Now, I hope that you fully realize how crazy an opportunity like this truly is. If not, let me explain some more. I always felt like graphs and pictures were the best ways to describe finance, so let me run some quick maths by you and then I will follow it up with some graphs so hold tight. I have bolded the overall figures for you. PLEASE KEEP IN MIND THIS IS ALL TAX-FREE. THAT IS THE DRAW TO THIS. THESE NUMBERS GET A LOT MORE INSANE WHEN YOU KEEP THAT IN MIND. Or, if you want to skip this section and focus on the graph, be my guest! Okay, here we go.


Let’s say that you get an amazing bank deal of 2% interest on cash in your TFSA and you are allowed to make yearly contributions of up to $5500, now over a 20-year period this will add up to a decent sum of money, roughly $136,308. Now, if you account for your contribution of $110,000, you end up with a profit of $36,308 for an overall return of around 33%. Not bad!
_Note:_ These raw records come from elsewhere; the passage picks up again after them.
| compound | space group | method | result |
|---|---|---|---|
| CaTe2F10 | C2/c | r²SCAN+rVV10 | hole effective mass at 26° from [101] 3.6 mₑ; hole effective mass along the b axis 5.3 mₑ; hole effective mass at 6° from [10−1] 9.6 mₑ |
| AcZn$_2$PN$_4$ | #121 | r2SCAN meta-GGA | electric field gradient (EFG) V$_{zz}$ at zinc nuclei 8.13 ×10²¹ V/m²; (V$_{xx}$ − V$_{yy}$)/V$_{zz}$ at the Zn site 0.00; magnitude of C$_Q$(Zn) 24.0 MHz; highest Zn NQR frequency 7.19 MHz; electric field gradient (EFG) V$_{zz}$ at actinium nuclei 14.2 ×10²¹ V/m²; (V$_{xx}$ − V$_{yy}$)/V$_{zz}$ at the Ac site 0.00 |
| NaYbSiO$_4$ | #62 | HSE06 hybrid DFT | calculated minimum vertical gap between the valence and conduction bands 4.88 eV |
| Zr$_2$Ir$_2$In | #127 | r2SCAN meta-GGA | reflectivity (450 nm) 47 %; reflectivity (550 nm) 52 %; reflectivity (633 nm) 52 %; reflectivity (650 nm) 52 % |
| RbTh$_2$Se$_6$ | #71 | r²SCAN+rVV10 | DOS(E$_F$) 0.080 per eV per atom |
| Fr$_2$KMo$_3$F$_{12}$ | #166 | r²SCAN+U | NN Mo–F separation 2.03 Å; NN K–F separation 2.69 Å; NN Fr–F separation 3.02 Å |
| Sr$_2$MgCu$_4$Si$_3$ | #115 | r2SCAN meta-GGA | Sr 4d contribution to N(E$_F$) in states per eV per Sr atom 0.46; Cu 3d contribution to N(E$_F$) in states per eV per Cu atom 0.11; Si 3p contribution to N(E$_F$) in states per eV per Si atom 0.48 |
| La$_5$YAl$_6$ | #71 | r2SCAN meta-GGA | number of electrons in occupied 5d states per La atom 2.3; La 5d-band center vs. E$_F$ (occupied states) -1.91 eV; number of electrons in occupied 4f states per La atom 0.2; La 4f-band center vs. E$_F$ (occupied states) -1.03 eV; number of electrons in occupied 4d states per Y atom 2.1; Y 4d-band center vs. E$_F$ (occupied states) -1.95 eV |
| Ba$_3$Pt$_4$In$_4$ | #71 | r2SCAN meta-GGA | Bader partial charge averaged over Ba sites 1.26 e; Bader partial charge averaged over Pt sites -1.31 e; Bader partial charge averaged over In sites 0.37 e |
| Ba$_3$Pd$_9$Sn$_2$ | #71 | r2SCAN meta-GGA | imaginary dielectric function ε$_2$ (interband only) at 0.5 eV 54; imaginary dielectric function ε$_2$ (interband only) at 0.75 eV 44; imaginary dielectric function ε$_2$ (interband only) at 1 eV 24; imaginary dielectric function ε$_2$ (interband only) at 1.25 eV 22; imaginary dielectric function ε$_2$ (interband only) at 1.5 eV 20; imaginary dielectric function ε$_2$ (interband only) at 2 eV 14 |
| Na$_2$CuSi$_4$O$_{10}$ | #2 | r²SCAN+U | Weiss temperature -0.99 K |
| BiInF$_4$ | #141 | r²SCAN shifted to the HSE06 gap | direct-transition absorption onset at α = 1 × 10⁴ cm⁻¹ 3.14 eV; calculated onset–gap separation (E$_{onset}$ − E$_{gap}$) 0.16 eV; direct-transition absorption onset at α = 10 × 10⁴ cm⁻¹ 3.74 eV; 589 nm absorption coefficient due to k-conserving transitions 0.00 per μm; ideal solar cell efficiency η (thickness L = 0.5 μm, direct absorption) 3.0 % |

First-principles data

r2SCAN ΔSCF gives a Ga atom (neighbours O at 1.78, 1.88, 1.89 and 1.92 Å; nearest metal Ga at 2.97 Å; 2.87 Å from the defect) at interstitial H (charge +1; as a hydroxyl; nearest metals Ga at 2.3 Å, Ga at 2.6 Å, In at 2.7 Å, Ga at 2.9 Å and Ga at 3.1 Å) in a-InGaZnO4 (low density, 4.75 g/cc) (remark: not checked against measurements; a learned potential made the glass; includes a lasting rearrangement of the glass; without the cell's charged background, about 0.2 eV higher per unit of positive charge) a Ga 2p core-level shift (CLS) from the mean Ga binding energy in the pristine film of 0.26 eV.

| formula | space group | case | measured | method | remark | result |
|---|---|---|---|---|---|---|
| cubic Mg2Ge | - | - | band gap 0.57 eV (0 K, indirect) | hybrid DFT (HSE06) | - | computed widest gap in the density of states around E_F 0.528 eV; computed highest occupied to lowest unoccupied eigenvalue gap 0.528 eV |
| L10 AuCu | P4/mmm, no. 123 | (110) surface plane, 4.0 Å thick film | - | DFT-PBEsol | - | E_vac − E_F 5.22 eV |
| PtSeTe | P3m1, no. 156 | (11-20) surface plane, 3.9 Å thick film | - | DFT-PBEsol | - | computed E_g 0.00 eV |
| WMoS3Se | P3m1, no. 156 | Sb on the Mo site, 1 in every 4 substituted | - | rVV10 | - | maximum atom-resolved spin moment 0.207 μB |
| In6NP5 | P2, no. 3 | neutral vacancy on the In sublattice (next to 1 N), supercell size: 24 atoms, reference: pure elements | - | DFT (r2SCAN) | doubtful: it includes the strain energy of another functional's geometry | energy of formation 4.57 eV |
| Sn2ZnO3 (tin zinc oxide) | P21/m, no. 11 | - | - | PBE+D3(BJ) | - | average volume per atom 17.2 Å3/atom |
| ordered NiGe0.5Si0.5 | - | (010)-cut slab, around 12 Å in thickness, indices relative to the ordered structure's axes, outermost Ge exchanged for Ta | - | DFT-PBE | - | E_vac − E_F 4.41 eV |
| CaNiZnP2 (calcium nickel zinc phosphide) | I-4m2, no. 119 | (100) surface plane, 7.7 Å thick film | - | PBE+rVV10L | doubtful: it includes the strain energy of another functional's geometry | γ_surf 0.99 J m-2 |
| Ba2FeNbO6 (barium iron niobium oxide) | P4/mmm, no. 123 | Pb on the Ba site, 1 in every 6 substituted | - | r2SCAN+rVV10 | not the ground state | density of states within about 0.4 eV of the Fermi energy 0.108 states/eV per atom; spin polarisation of the electronic states near the Fermi level -35.86 %; net magnetic moment of the simulation cell (spin only) 14.28 μB; maximum atom-resolved spin moment 3.796 μB |
| rutile CrO2 | P42/mnm | neutral H interstitial, 24-atom cell, Cr-rich | - | DFT (r2SCAN) | - | energy of formation -1.09 eV |
| HfZrGe2O8 | I-4m2, no. 119 | Sb on the Ge site (site 1 of 2), 1 in every 6 substituted | - | DFT-PBEsol | - | computed widest gap in the density of states around E_F 2.527 eV; computed highest occupied to lowest unoccupied eigenvalue gap 0.000 eV |
| TiAlAs | Fdd2 | - | - | PW91 | - | density of states within about 0.2 eV of the Fermi energy 0.358 states/eV per atom |
| NbS2 (niobium sulfide) | P-3m1, no. 164 | - | NbS2 (P-3m1): a = 3.42, c = 5.938 Å (film, 293 K, synchrotron powder XRD); NbS2 (phase not stated): density 4.4 g/cm³ | PBE+D3(BJ) | - | lattice constant a 3.317 Å; unit-cell parameter c 5.723 Å; density ρ 4.783 g/cm³; average distance from each atom to its closest neighbor 2.467 Å; average interlayer distance d 5.723 Å |
| InBP2 | P3m1, no. 156 | (11-20) surface plane, 7.3 Å thick film | - | DFT-PBEsol | doubtful: it includes the strain energy of another functional's geometry | γ_surf 0.18 J m-2 |
| ZrS (zirconium sulfide) | - | (10-10)-cut slab, t ≈ 12 Å, outermost S atoms replaced with Se | - | DFT-PBEsol | - | E_vac − E_F 3.90 eV |
| ordered PbS0.8Se0.2 | C2/m, no. 12 | (100) surface plane, 12.3 Å thick film | - | DFT-PBE | - | electron affinity (EA) 3.79 eV |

Computed values

At the PBE level, Ge3NiPd2PtSi in Pm (remark: doubtful: it includes the strain energy of another functional's geometry) shows a ΔE_mix vs. Pm PtPd2NiGe4 and Pm PtPd2NiSi4 of 4.649 meV atom⁻¹.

{"compound": "ZrNi2Ge3", "space_group": "#139", "system": "Sn-on-Ge substitution (Sn_Ge) (7-fold site), sublattice concentration 1/12", "method": "hybrid DFT (HSE06)", "substitution energy [eV]": 0.5}
{"compound": "Pt4Cu3Al", "space_group": "#12", "system": "Au-on-Pt substitution (Au_Pt), sublattice concentration 1/16", "method": "optPBE-vdW", "remark": "doubtful: it includes the strain energy of another functional's geometry", "substitution energy [eV]": 0.4}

When Gd2Fe14Al3 (space group R-3m) is calculated with PBE+U, the formation energy from the elements is -0.10 eV/atom.
We ran DFT (PBE) on triclinic ordered Hf0.25Zr0.75S2 (space group P1) (uniaxial strain ε = -2.4% along [100]) and found that its unit-cell parameter a is 6.025 angstrom, its unit-cell parameter b is 6.436 angstrom, its c-axis lattice parameter is 6.411 angstrom, its ρ is 4.790 g/cc, its mean NN distance is 2.546 angstrom and its shortest Zr nearest-neighbour distance is 2.500 angstrom.
We ran r2SCAN meta-GGA on orthorhombic Ca3SiO (space group Imma) and found that its volume is 20.7 Å3/atom. Experimentally, Ca3SiO (Pnma) has a volume of 20.98 Å³/atom (diffraction).
We ran WC on monoclinic ordered Ga0.125Al0.875As (space group C2/m) (uniaxial strain ε = -0.75% along [100]) and found that its computed energy gap is 0.00 eV.
When monoclinic Hf2Zr2AuCu (space group C2/m) (ε_biax = -3% in the (010) plane) is calculated with PET-OMat-S (machine-learned potential), the volume is 19.5 Å3/atom.
When tetragonal NaMgBi (space group P4/nmm) is calculated with r2SCAN meta-GGA, the elastic stiffness c33 is 48.27 GPa, the elastic stiffness c44 is 12.52 GPa, the Poisson's ratio (Voigt–Reuss–Hill average) is 0.253, the aggregate compressional wave velocity V_P is 3.101 km/s, the v_t (polycrystal) is 1.784 km/s and the Debye temperature from elastic wave velocities is 192.3 K.
We ran DFT (PBE) on cubic perovskite SrTiO3 and found that its average electron effective mass is 0.58 m0. In the lab, it shows an electron mass of 1.5 mₑ (a cyclotron mass, at a low temperature, by quantum oscillations, on electron-doped single crystals).
When trigonal VGe2Sb (space group P3m1) is calculated with r2SCAN+D3(BJ), the volume is 22.5 Å3/atom.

Simulation summary

orthorhombic beryllium zirconium nitride (Be$_{4}$ZrN$_{4}$) (Cmcm) | a search for surface states (r2SCAN) | calculated energy depth to which empty surface states extend into the bandgap 0.00 eV | calculated band gap narrowing due to occupied surface states 0.04 eV | calculated part of the energy gap E$_{g}$ taken up by surface states 0.04 eV
triclinic barium pyroarsenate (P$\bar{1}$) | a search for surface states (r2SCAN) | calculated energy depth to which empty surface states extend into the bandgap 0.01 eV | calculated band gap narrowing due to occupied surface states 0.21 eV | calculated part of the energy gap E$_{g}$ taken up by surface states 0.23 eV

Crystal & Symmetry & Functional & Remark & Magnetic moment [μ_B/atom] \\
\hline
AcB3C3 & Pm-3n & HSEsol & - & 0.00 \\
Ga2Mn2S5 & P-3m1 & r²SCAN+rVV10 & - & 0.00 \\
HgMg38S39 & P4 & r2SCAN & - & 0.00 \\
Li11Ti6O18 & P21/m & r²SCAN+U & the magnetic order is undecided & 0.02 \\
CsNi12Ge4Te8 & P-6m2 & r²SCAN+rVV10 & - & 0.00 \\
Pt2Si3 & P-4m2 & r2SCAN & - & 0.00 \\
Cs2Ge4Li2O15Ta2 & R32 & r2SCAN & - & 0.00 \\
C3HfNTaTi2 & R3m & r2SCAN & - & 0.00 \\
Na5TlC12(BH4)2 & P-3m1 & r2SCAN & - & 0.00 \\
Ti8C7 & P4332 & r2SCAN & - & 0.00 \\
AsBiO6Si & P312 & r2SCAN & - & 0.00 \\
BPd4 & C2/c & r2SCAN & - & 0.00 \\
Sn5Sb2Te2 & P-3m1 & r²SCAN+rVV10 & - & 0.00 \\
ClGeHSi & P3m1 & r2SCAN & - & 0.00 \\
F16SeW3 & P1 & r²SCAN+rVV10 & - & 0.00 \\
CsC6 & R-3m & r2SCAN & - & 0.00 \\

Calculated properties

At the r2SCAN level, an In atom (with a share of the trapped electrons; neighbours O at 2.06, 2.11, 2.14 and 2.25 Å; nearest metal Ga at 2.77 Å; 1.98 Å from the defect) at an O vacancy (charge 0; the missing O was bonded to 2 In, 1 Ga and 1 Zn; nearest metals Ga at 1.5 Å, Zn at 1.8 Å, In at 2.0 Å, In at 2.5 Å and Zn at 3.3 Å) in a-InGaZnO₄ obtained at a quenching rate of 3 K ps⁻¹ (remark: a learned potential made the glass) shows a ns(defect) − ns(no defect) within the same atom's sphere of 0.05.
At the PBEsol level, the 4-formula-unit SrTiO₃ perovskite supercell with 1 Ba substituted for Sr ((001)-oriented film under +2% biaxial strain, space group Pm, pseudocubic axes with a ≤ b) (remark: not checked against measurements; functionals give different space groups; for one orientation of the dopants; omits the quantum motion that keeps real SrTiO3 non-polar; includes local shifts around the defects) shows a mean polar off-centring of titanium along the a axis of 0.132 angstrom, a mean polar displacement Δ_Ti along b of 0.132 angstrom and a mean polar displacement Δ_Ti along c of 0.000 angstrom.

r²SCAN run on silver bismuthate in C2/m finished: mean distance from the Bi site to its 6 nearest neighbours = 2.136 Å
r²SCAN run on BiInF₄ in C2/c finished: mean distance from the Bi site to its 6 nearest neighbours = 2.276 Å
r2SCAN+rVV10 run on GaBi₃Se₃Te₃ in Pm finished: mean distance from the Bi site to its 6 nearest neighbours = 3.055 Å
r²SCAN run on La₄BiAsSb₂ in P2/m finished: mean distance from the Bi site to its 6 nearest neighbours = 3.268 Å
r2SCAN+D3(BJ) run on ordered Bi₂S₀.₅Se₀.₅Te₂ in Pm finished: mean distance from the Bi site to its 6 nearest neighbours = 3.090 Å
GGA-PBEsol run on Bi₃Tl₃Se₂STe₃ in Cm finished: mean distance from the Bi site to its 6 nearest neighbours = 3.025 Å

{"compound": "Co4 Ge1 Mn4 Sn3 Ti4", "space_group": "No. 215", "method": "SOGGA", "formation energy referenced to the F-43m phases of TiMnCoGe and TiMnCoSn [meV per atom]": 11.96}
{"compound": "Al3 Ga2 Zr1", "space_group": "No. 15", "system": "(001) facet, 11.7 Å film", "method": "HSE12s", "electronic DOS in a window of about ±0.2 eV centered on the Fermi energy [states/eV per atom]": 0.279}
DFT results

N12-SX run on BaZnO2 in Cmcm finished: theoretical band gap = 3.95 eV
DFT-PBEsol run on CSi3 in P3m1 finished: formation energy = 0.28 eV per atom
r²SCAN+D3(BJ)-ATM run on CsI3Zn in Cmc2_1, under 3 GPa finished: mean electronic relative permittivity = 4.056, long-wavelength refractive index (mean over directions) = 2.014
DFT-PBEsol run on GeZr2 in I4/mcm finished: elastic constant C33 = 243.5 GPa, elastic constant C44 = 110.2 GPa, Drude plasma energy (mean over directions) = 3.637 eV, Drude plasma energy (in the basal plane) = 2.906 eV, Drude plasma energy (along c) = 4.775 eV, resistivity times mean free path, ρλ (mean over directions) = 18.21 10⁻¹⁶ Ω m²
WC run on MgRh5 in R32, (0001) plane strained biaxially by +2.4%, remaining dimensions unchanged finished: density of states within about 0.2 eV of the Fermi level = 1.532 states/eV per atom
DFT-HSE06 run on Ba4SbI5 in C2/m finished: electron effective mass = 0.49 electron masses
DFT-r2SCAN run on Au2InSb in Pm, -1.5% axial strain in the [010] direction finished: volume = 22.1 Å³ per atom
SevenNet-0 (machine-learned potential) run on Cu3Mg2Ni in R-3m finished: bulk modulus = 105 GPa
DFT-PBEsol run on Mg2Pb2PAs3 in C2 finished: bulk modulus = 47 GPa
HISS run on CN4Si2 in Aea2, -2.4% axial strain in the [100] direction finished: volume = 12.8 Å³ per atom
MVS run on LuGa2N3 in Imm2, on the lattice of LuAl2N3 finished: theoretical band gap = 2.61 eV
DFT-HSE06 run on BaGe2PtSn in I4mm finished: density of states within about 0.2 eV of the Fermi level = 0.307 states/eV per atom
AM05 run on SnTa3 in P4/mmm finished: volume = 18.1 Å³ per atom; vs lab value: SnTa3 (Pm-3n): volume 18.36 Å³/atom (diffraction)
DFT-r2SCAN run on SSe3Zn4 in P-4m2 (remark: without LO-TO splitting) finished: highest zone-center phonon = 301 cm⁻¹
HSE12s run on AlMgY2 in P4/mmm finished: elastic constant C13 = 43.24 GPa, elastic constant C33 = 73.71 GPa, elastic constant C44 = 61.98 GPa, Poisson's ratio (Hill average) = 0.222, longitudinal speed of sound in a polycrystal = 5.248 km/s, transverse speed of sound in a polycrystal = 3.139 km/s
DFT-HSE06 run on Ruddlesden-Popper Ba2SnO4 in I4/mmm finished: lattice constant a = 4.155 Å, lattice constant c = 13.26 Å, density = 6.636 g/cm³, mean distance to the nearest neighbour = 2.229 Å, shortest distance from O to its first shell of neighbours = 2.061 Å, longest distance from O to its first shell of neighbours = 2.077 Å; vs lab value: a = 4.13, c = 13.27 Å; Ba2SnO4 (I4/mmm): density 6.4 g/cm³ (nanostructure, experimental, nanocrystalline powder, hydrostatic in toluene)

Now, let’s take that same initial capital and invest it into the stock market (which obviously takes research of its own). If you can manage a 15% return per year over a 20-year period, which may be a little liberal but honestly could be an achievable target, the results are outstanding! Over 20 years, you will have accumulated roughly $644,955. This is an incredible profit of $534,955 or an overall return of a whopping 486% on your investment, damn.



I don’t think I need to tell you which one is better. Keep in mind that this is only over 20 years. Presumably you are still a young millennial; It’s not crazy to assume that you could continue this on for another 20 years (or longer – no ones stopping you). I ran some more quick maths to illustrate just how crazy this can get, and it’s all TAX-FREE!


Now, at a 2% return over a 40-year period where you would have saved around $338,855, this equates to a profit (-220,000 invested) of $118,855 or a 46% return on investment (ROI). Now, this is where things start getting crazy. At a 15% return for a 40-year term you will have accumulated around $11,252,745 (11 million dollar profit – nice) or a 5000% ROI. Holy fuck. Do you see now why I find this approach so great? Keep in mind that this is a perfect scenario where you can manage a 15% return a year for 40 years, it is very likely that will not always be the case.


Okay, so just for fun I ran this scenario for 60 years. Here are the numbers in short form: 2% @ 60 years = $639,829 saved (330,000 invested). This equates to a profit of $309,829 (94% ROI).

15% @ 60 years = $184,816,447. Profit of do you even care at this point?


You’re a motherfucking multimillionaire at this point. Relax. Buy some property. Do your thing. Have I made my point with all of this? Here’s the graph comparing the two up to 20 years (the discrepancy between the other numbers was too large for the graph to work).


I hope I have at least piqued your interest enough to at least get you to consider opening a TFSA and learning more about investing! Everyone can do it. There’s no trick to it. And to anyone interested in the math behind the scenes. I am only including up to year 20 due to trying not to put everyone to sleep.


Now, it needs to be mentioned that both these numbers were calculated based on compound interest strategy. This strategy is definitely one to implement in your own investing routine. I will cover compound interest in the future as it needs a post of its own– it is truly a wonder to behold. Now, I am not going to further delve into the complexities of investing in this post or I would be droning on forever and this post was simply to inform people of the TFSA. I will definitely be talking more about finances in the future and I hope you stick around, but once again – I am not a financial advisor.

And remember, when in doubt, reinvest your earnings!